Last week, freedom of speech became one of the primary talking points during the U.N. General Assembly in a wake of a series of violent protests following the publication of an anti-Islam video on YouTube. This video led to the death of Chris Stevens, the U.S. ambassador to Libya, as well as a cartoon in a French satirical magazine containing lewd photos of the Prophet Mohammed.

While President Barack Obama decried the video as “crude and disgusting,” he used his address as an opportunity to defend the First Amendment, claiming that, “in a diverse society, efforts to restrict speech can become a tool to silence critics, or oppress minorities.”


The leaders of Muslim countries, meanwhile, argued that freedom of expression is no excuse for blatantly hateful speech.

Abd Rabbo Mansour Hadi, the president of Yemen, told the General Assembly that, “there should be limits for the freedom of expression, especially if such freedom blasphemes the beliefs of nations and defames their figures.”

Malaysian foreign minister Anifah Aman argued that it’s “time to dwell deeper into the heart of the problem and the real debate — the relationship between freedom of expression and social responsibilities, duties and obligations.”

While I agree wholeheartedly with Obama’s assertion that free speech is fundamental to a free society, as members of the media, I think Hadi and Aman’s arguments about social responsibility should be taken into account when we cover potentially inflammatory subjects, like “The Innocence of Muslims.”

In a column in the Columbia Journalism Review, Lawrence Pintak, the dean of the Edward R. Murrow College of Communication at Washington State University, argued that “the pen is mightier than the sword, but it is also far more lethal when manipulated irresponsibly.”

To me, this means that while as a society we should not have the right to prevent people like  Nakoula Basseley Nakoula (the filmmaker behind “The Innocence of Muslims”) from saying whatever they want, but as members of the media, we have an entirely different set of responsibilities in terms of how we follow up on it.

One of the key tenets of the Society of Professional Journalists Code of Ethics is to minimize harm. While nobody questions the notion that we shouldn’t report the names of sexual assault victims or publish the photos of fallen soldiers, the notion of not publishing an image or column simply because some might take offense is — rightfully — far more controversial.
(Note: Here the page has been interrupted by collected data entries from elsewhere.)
DFT results

Calculations on tetragonal B3Ni4Pt (I4/mcm) with r²SCAN yield a density ρ of 10.35 g cm⁻³, an E_compound − E_competing phases of 182 meV atom⁻¹, a cohesive energy of the solid of 5.47 eV/atom and a total DOS at the Fermi energy of 0.57 per eV per atom.
Calculations on orthorhombic Br2I4Sn3 (Fdd2) with r2SCAN+rVV10 yield a density ρ of 4.79 g cm⁻³, an E_compound − E_competing phases of 44 meV atom⁻¹ and a cohesive energy of the solid of 2.72 eV/atom.
With r2SCAN+rVV10, we obtain for triclinic Ba20OTe19 (P-1) a density ρ of 5.03 g cm⁻³, an E_compound − E_competing phases of 39 meV atom⁻¹ and a cohesive energy of the solid of 4.49 eV/atom.
With GGA-PBEsol, we obtain for monoclinic HfMo7N12 (Cm) a density ρ of 7.62 g cm⁻³, an E_compound − E_competing phases of 46 meV atom⁻¹ and a total DOS at the Fermi energy of 0.22 per eV per atom.
With r2SCAN+D4, we obtain for rhombohedral GaHfSe3 (R-3) a density ρ of 6.46 g cm⁻³ and an E_compound − E_competing phases of 122 meV atom⁻¹.
Calculations on cubic C8Ti7W (P4332) with r²SCAN yield a density ρ of 6.31 g cm⁻³, an E_compound − E_competing phases of -3 meV atom⁻¹, a cohesive energy of the solid of 7.26 eV/atom and a total DOS at the Fermi energy of 0.24 per eV per atom.
With r2SCANh, we obtain for cubic O32RaSc16Zn7 (P-43m) a density ρ of 4.64 g cm⁻³ and an E_compound − E_competing phases of 58 meV atom⁻¹.
With r²SCAN, we obtain for orthorhombic BCuPt2 (Immm) a density ρ of 15.52 g cm⁻³, an E_compound − E_competing phases of 5 meV atom⁻¹, a cohesive energy of the solid of 5.59 eV/atom and a total DOS at the Fermi energy of 0.25 per eV per atom.
Calculations on cubic Cu3LiTe4Ti (P-43m) with r²SCAN yield a density ρ of 5.56 g cm⁻³, an E_compound − E_competing phases of -4 meV atom⁻¹ and a cohesive energy of the solid of 3.55 eV/atom.
Calculations on orthorhombic K4N20Ta5W10 (Amm2) with r2SCAN+rVV10 yield a density ρ of 11.70 g cm⁻³, an E_compound − E_competing phases of -2 meV atom⁻¹, a cohesive energy of the solid of 6.62 eV/atom and a total DOS at the Fermi energy of 0.10 per eV per atom.
Calculations on trigonal C19Sc8Ti13 (P-3) with r²SCAN yield a density ρ of 4.20 g cm⁻³, an E_compound − E_competing phases of 118 meV atom⁻¹, a cohesive energy of the solid of 6.69 eV/atom and a total DOS at the Fermi energy of 0.10 per eV per atom.
Calculations on rhombohedral Co7GaLu3Mg (R3m) with r²SCAN yield a density ρ of 9.67 g cm⁻³, a cohesive energy of the solid of 4.45 eV/atom and a total DOS at the Fermi energy of 0.519 per eV per atom.
With GGA-PBEsol, we obtain for orthorhombic Li4N16Re3Ta3W4 (Amm2) a density ρ of 11.77 g cm⁻³ and an E_compound − E_competing phases of -43 meV atom⁻¹.
Calculations on tetragonal Hf7Pd8Sb4Sn4 (I-4m2) with r2SCAN+rVV10 yield a density ρ of 10.24 g cm⁻³, an E_compound − E_competing phases of 9 meV atom⁻¹ and a cohesive energy of the solid of 5.43 eV/atom.
With r²SCAN, we obtain for cubic As4Ca4Sn (P-43n) a density ρ of 3.93 g cm⁻³, an E_compound − E_competing phases of 39 meV atom⁻¹ and a cohesive energy of the solid of 3.67 eV/atom.
With r²SCAN, we obtain for tetragonal GeSi2TeTi2 (P4mm) a density ρ of 5.56 g cm⁻³, a cohesive energy of the solid of 4.66 eV/atom and a total DOS at the Fermi energy of 0.33 per eV per atom.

The media’s job is to report the truth. And reporting the truth, and publishing a variety of dissenting voices about a variety of topics, will inevitably offend somebody. A free press would be absolutely pointless if it didn’t cause a little bit of offense, but by the same token, a press entirely focused on being offensive would also lose some of its usefulness.

“I’m not going into the streets with stones and Kalashnikovs,” the editor of Charlie Hebdo, the French magazine that published the images of Mohammed, told the Associated Press.


But by the same token, I’d argue that his comic clearly did not contribute to the public discourse, and he knew it wouldn’t. He was publishing it in spite of the violent protests around the world.

“… journalism is not supposed to be a firebomb,” Pintak wrote. “The goal is to inform, not inflame; to understand, not distort. Isn’t that what separates us from propaganda?”

Most media outlets have chosen to cover the protests without showing “The Innocence of Muslims” or reprinting the Charlie Hebdo cartoon.

Most outlets (except for Newsweek, which showed a very stereotypical photo of Muslim protesters with the headline “Muslim Rage: How I survived it, how we can end it”) have been sensitive in terms of how they portray the protests, and have added to the discussion after the events of the past couple of weeks.

Others — like Charlie Hebdo — have not been remotely intelligent about it, and while they have every right in the world to say what they did, did not contribute anything meaningful to the public discussion.

The pen is definitely mightier than the sword, and much like how you wouldn’t brandish your sword like an idiot, the pen also needs a little bit of restraint.